▶ [EXERCISE GOAL]:
Using the article on Hyundai Asan below, explain in one or two sentences why Hyundai Heavy Industries returned 10 percent of the resort unit's stock for free.
### SOURCE TEXT ###
Poor old Hyundai Asan Corp, you might have said just a couple of months back.
A year ago the resort subsidiary of the large, crumbling South Korean industrial group was poised to play a big role in President Kim Dae-jung's "sunshine policy" toward his estranged northern neighbor. Then all seemed to come to naught overnight.
Washington mixed blustery winds with Kim's sunbeams, and you didn't hear much about Hyundai Asan anymore. The resort it erected in the mountains 200km east of Pyongyang seemed destined for weeds and white-elephant status.
Suddenly, it isn't quite over yet. A remarkable thaw between Seoul and Pyongyang began earlier this month, ending a five-month freeze in relations. Even the Americans are talking about talking.
So Hyundai Asan, it seems, could yet have its day as another of those business-as-diplomacy deals Asians seem to prefer these days. Myself, I foresee an initial public offering and more of those Middle Eastern subsidiaries the Koreans used to go in for, only this time it's resorts in enemy territory instead of construction.
In truth, things are not terrific at Hyundai Asan. It sometimes resembles a bit of flotsam in the rough seas created by the breakup of the group's larger units. A couple of months ago, Hyundai Heavy Industries returned 10 percent of the resort unit's stock for free so that Heavy could meet legal requirements attaching to its separation from the group.
### MATERIAL PROVIDED ###
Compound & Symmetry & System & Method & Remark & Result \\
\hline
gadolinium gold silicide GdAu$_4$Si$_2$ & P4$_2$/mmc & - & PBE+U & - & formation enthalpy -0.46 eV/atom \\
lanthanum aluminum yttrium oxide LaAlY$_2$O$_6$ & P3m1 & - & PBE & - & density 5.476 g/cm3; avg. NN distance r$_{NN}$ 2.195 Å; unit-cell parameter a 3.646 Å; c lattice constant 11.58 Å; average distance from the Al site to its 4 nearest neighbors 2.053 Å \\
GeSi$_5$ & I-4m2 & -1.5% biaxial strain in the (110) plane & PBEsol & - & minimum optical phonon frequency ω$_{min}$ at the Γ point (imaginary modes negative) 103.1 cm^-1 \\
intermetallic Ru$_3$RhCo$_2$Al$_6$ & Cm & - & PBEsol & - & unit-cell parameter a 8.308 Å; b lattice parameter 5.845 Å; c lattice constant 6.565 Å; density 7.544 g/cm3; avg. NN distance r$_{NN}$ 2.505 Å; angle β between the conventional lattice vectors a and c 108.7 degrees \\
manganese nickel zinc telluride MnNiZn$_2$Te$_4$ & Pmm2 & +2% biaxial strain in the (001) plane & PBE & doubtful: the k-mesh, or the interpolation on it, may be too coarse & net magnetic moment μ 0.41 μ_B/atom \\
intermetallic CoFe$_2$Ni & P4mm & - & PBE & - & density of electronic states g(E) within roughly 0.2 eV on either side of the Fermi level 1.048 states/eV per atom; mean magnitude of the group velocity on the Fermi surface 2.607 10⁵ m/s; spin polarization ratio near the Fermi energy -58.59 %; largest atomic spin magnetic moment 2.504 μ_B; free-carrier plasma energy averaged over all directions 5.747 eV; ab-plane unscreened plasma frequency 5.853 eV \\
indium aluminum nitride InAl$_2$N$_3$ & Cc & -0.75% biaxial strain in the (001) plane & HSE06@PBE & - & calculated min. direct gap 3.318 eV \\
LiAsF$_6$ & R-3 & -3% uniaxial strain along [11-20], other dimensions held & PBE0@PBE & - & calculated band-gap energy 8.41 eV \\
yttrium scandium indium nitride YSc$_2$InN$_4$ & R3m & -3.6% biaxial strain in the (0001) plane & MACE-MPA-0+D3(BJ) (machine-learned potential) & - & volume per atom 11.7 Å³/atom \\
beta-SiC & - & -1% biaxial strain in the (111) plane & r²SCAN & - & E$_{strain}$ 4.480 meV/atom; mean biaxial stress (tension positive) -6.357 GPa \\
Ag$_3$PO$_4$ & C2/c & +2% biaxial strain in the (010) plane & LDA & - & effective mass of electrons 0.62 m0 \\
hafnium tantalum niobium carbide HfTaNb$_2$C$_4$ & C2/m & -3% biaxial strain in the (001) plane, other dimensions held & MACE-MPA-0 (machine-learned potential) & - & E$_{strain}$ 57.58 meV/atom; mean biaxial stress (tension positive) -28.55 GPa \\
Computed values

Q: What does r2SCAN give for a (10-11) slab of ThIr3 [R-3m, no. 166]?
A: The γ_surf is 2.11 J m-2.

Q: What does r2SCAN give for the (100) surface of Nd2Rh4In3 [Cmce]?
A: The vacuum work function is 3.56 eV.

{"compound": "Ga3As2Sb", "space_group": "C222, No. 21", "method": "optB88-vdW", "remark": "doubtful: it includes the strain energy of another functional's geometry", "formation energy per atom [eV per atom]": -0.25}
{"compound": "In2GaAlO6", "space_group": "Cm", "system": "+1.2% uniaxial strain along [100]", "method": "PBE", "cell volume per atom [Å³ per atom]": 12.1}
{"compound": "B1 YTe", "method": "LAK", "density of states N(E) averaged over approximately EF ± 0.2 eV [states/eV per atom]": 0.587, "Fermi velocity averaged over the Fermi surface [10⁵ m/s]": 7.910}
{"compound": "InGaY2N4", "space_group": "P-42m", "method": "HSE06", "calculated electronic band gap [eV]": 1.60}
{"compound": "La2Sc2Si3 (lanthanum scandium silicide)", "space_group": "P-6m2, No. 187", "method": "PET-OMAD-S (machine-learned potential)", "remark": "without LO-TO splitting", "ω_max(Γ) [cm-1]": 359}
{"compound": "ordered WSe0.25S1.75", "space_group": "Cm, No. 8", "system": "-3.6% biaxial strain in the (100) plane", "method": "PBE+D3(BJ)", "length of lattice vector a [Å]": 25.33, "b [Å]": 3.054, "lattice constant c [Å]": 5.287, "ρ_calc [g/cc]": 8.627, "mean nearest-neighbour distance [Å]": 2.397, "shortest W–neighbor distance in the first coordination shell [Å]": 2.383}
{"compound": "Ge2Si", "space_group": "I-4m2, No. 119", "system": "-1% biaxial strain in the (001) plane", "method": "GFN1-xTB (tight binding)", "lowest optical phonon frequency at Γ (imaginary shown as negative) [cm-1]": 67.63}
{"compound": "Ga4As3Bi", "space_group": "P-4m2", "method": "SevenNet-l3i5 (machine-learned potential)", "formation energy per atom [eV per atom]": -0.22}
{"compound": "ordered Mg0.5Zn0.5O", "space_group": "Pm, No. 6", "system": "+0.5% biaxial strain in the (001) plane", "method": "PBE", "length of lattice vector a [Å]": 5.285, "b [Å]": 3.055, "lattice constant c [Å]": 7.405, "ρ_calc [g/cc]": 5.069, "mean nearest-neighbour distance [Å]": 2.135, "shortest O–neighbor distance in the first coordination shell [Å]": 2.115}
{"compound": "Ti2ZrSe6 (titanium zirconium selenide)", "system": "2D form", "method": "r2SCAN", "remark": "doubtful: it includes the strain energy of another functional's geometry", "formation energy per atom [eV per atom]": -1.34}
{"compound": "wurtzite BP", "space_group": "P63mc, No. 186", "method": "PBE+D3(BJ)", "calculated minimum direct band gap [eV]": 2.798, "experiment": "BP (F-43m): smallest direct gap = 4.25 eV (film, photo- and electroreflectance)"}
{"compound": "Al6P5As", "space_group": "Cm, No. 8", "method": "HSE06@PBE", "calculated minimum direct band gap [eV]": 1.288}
###
### MATERIAL PROVIDED ###
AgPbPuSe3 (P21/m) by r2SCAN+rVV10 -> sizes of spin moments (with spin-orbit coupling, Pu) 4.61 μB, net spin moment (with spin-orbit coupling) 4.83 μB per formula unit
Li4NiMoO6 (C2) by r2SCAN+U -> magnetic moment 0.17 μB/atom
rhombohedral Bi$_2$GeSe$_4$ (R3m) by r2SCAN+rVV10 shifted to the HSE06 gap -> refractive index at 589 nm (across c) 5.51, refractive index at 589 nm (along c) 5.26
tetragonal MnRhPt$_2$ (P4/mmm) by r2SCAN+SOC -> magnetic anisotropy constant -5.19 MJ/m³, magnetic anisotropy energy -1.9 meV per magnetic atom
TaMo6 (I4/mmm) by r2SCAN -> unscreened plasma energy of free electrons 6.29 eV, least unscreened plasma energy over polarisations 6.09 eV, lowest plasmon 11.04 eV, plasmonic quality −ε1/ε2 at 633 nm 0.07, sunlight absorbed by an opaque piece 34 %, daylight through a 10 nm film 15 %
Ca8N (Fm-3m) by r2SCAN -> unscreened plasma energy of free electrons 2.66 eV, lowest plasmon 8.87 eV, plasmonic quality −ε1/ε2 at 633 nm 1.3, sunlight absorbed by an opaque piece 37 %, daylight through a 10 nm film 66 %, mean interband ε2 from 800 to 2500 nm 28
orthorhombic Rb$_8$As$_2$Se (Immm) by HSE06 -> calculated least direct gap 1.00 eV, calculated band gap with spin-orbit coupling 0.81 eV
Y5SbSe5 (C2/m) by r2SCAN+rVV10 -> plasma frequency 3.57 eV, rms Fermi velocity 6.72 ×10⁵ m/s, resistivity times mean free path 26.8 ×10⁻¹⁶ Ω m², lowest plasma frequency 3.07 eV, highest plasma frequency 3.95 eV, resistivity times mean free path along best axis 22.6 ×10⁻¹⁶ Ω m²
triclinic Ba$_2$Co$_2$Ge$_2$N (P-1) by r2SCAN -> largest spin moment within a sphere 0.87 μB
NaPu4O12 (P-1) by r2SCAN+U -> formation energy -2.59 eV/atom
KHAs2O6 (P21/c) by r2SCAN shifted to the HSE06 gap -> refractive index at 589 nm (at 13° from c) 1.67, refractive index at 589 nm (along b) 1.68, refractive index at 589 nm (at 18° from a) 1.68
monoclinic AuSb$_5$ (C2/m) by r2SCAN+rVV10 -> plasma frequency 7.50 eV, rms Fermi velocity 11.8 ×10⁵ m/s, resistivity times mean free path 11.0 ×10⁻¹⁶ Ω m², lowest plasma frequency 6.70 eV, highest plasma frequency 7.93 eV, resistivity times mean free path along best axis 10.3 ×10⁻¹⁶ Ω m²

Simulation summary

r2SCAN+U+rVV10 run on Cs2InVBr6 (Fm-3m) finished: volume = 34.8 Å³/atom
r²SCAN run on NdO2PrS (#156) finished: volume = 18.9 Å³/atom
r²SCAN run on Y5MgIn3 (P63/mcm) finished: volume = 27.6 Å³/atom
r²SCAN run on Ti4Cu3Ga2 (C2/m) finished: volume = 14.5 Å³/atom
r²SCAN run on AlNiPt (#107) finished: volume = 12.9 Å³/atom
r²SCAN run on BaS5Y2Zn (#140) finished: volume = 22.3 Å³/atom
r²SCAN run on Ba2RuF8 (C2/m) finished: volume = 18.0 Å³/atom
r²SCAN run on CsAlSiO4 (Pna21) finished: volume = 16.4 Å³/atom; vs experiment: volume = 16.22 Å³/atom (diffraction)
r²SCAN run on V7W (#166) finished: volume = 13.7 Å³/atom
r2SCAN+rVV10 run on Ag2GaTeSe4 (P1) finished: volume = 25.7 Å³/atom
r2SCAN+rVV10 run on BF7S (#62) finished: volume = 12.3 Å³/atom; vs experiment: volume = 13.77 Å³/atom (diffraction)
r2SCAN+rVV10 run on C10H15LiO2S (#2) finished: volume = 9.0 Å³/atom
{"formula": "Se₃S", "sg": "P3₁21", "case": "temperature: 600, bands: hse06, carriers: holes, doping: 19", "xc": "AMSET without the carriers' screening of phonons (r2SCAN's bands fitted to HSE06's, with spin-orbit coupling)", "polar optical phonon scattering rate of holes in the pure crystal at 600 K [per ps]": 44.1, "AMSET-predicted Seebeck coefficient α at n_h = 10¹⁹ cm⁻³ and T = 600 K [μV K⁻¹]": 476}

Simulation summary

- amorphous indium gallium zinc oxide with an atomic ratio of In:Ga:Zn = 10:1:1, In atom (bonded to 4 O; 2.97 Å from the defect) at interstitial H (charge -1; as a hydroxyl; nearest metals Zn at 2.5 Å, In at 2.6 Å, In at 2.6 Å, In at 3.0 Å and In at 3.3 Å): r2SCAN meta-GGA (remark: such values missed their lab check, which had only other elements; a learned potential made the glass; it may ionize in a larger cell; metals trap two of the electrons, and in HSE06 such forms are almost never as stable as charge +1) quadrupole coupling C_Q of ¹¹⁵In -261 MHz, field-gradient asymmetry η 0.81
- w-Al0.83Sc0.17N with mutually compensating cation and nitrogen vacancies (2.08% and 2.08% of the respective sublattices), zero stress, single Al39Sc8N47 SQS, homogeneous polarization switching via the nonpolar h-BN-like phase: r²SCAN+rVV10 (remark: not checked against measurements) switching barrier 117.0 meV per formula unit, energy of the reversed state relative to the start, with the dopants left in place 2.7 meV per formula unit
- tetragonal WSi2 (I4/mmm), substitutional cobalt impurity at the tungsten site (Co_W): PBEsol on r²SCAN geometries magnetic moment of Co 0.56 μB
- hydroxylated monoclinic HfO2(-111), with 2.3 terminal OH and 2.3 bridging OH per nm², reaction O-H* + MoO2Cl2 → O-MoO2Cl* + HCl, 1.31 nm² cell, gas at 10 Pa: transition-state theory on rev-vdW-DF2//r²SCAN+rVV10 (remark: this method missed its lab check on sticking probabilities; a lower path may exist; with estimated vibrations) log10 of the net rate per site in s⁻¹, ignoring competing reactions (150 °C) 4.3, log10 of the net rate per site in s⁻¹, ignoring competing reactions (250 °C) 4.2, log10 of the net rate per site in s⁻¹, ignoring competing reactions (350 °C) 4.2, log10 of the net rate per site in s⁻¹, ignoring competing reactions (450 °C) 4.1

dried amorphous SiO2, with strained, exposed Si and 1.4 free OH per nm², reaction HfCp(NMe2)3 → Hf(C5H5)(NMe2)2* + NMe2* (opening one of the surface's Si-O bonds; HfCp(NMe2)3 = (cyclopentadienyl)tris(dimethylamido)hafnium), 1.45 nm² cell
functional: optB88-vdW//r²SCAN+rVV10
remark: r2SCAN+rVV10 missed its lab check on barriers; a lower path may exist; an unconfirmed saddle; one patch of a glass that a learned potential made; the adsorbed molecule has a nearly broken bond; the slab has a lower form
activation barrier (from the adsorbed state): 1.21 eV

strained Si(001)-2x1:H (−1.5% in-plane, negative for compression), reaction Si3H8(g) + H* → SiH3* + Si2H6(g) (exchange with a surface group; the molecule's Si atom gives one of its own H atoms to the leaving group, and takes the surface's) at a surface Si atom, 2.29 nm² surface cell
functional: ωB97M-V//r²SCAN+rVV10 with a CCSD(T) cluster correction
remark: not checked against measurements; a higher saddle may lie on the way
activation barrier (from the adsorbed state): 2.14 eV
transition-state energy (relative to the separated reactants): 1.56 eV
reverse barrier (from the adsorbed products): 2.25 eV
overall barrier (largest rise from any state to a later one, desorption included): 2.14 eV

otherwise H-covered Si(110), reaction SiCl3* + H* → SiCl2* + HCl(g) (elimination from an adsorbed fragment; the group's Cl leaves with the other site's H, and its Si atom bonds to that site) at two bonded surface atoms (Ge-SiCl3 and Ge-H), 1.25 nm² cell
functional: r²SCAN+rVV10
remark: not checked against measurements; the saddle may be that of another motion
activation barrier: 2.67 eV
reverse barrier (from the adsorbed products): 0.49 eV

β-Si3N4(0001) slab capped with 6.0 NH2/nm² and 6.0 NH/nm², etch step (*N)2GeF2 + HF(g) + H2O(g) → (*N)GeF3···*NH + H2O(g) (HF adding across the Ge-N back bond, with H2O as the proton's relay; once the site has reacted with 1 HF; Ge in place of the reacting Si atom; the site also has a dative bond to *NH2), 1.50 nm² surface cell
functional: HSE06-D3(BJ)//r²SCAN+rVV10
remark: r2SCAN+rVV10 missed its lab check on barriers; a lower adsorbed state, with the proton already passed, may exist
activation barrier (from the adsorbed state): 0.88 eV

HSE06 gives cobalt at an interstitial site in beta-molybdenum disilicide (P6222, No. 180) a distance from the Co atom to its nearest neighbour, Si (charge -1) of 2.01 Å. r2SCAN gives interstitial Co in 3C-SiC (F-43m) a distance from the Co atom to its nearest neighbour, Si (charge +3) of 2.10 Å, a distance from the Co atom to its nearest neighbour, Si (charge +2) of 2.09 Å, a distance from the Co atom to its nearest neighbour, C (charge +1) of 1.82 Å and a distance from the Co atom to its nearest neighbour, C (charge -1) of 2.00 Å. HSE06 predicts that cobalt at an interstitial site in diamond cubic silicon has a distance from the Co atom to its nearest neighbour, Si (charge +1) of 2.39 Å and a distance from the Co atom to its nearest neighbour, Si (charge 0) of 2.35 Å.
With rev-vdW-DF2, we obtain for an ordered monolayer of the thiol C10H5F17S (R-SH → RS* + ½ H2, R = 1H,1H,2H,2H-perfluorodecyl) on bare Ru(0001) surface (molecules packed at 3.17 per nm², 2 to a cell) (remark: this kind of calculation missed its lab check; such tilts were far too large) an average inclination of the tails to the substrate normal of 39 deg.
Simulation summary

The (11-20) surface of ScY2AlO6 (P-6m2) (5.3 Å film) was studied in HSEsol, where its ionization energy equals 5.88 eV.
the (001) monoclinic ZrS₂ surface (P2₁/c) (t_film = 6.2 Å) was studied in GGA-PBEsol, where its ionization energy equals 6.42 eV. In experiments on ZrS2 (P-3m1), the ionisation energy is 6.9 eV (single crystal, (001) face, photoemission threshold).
###
▶ [SOLVED PROBLEM]:
Hyundai Heavy Industries returned the stock for free so that it could meet the legal requirements attaching to its separation from the group.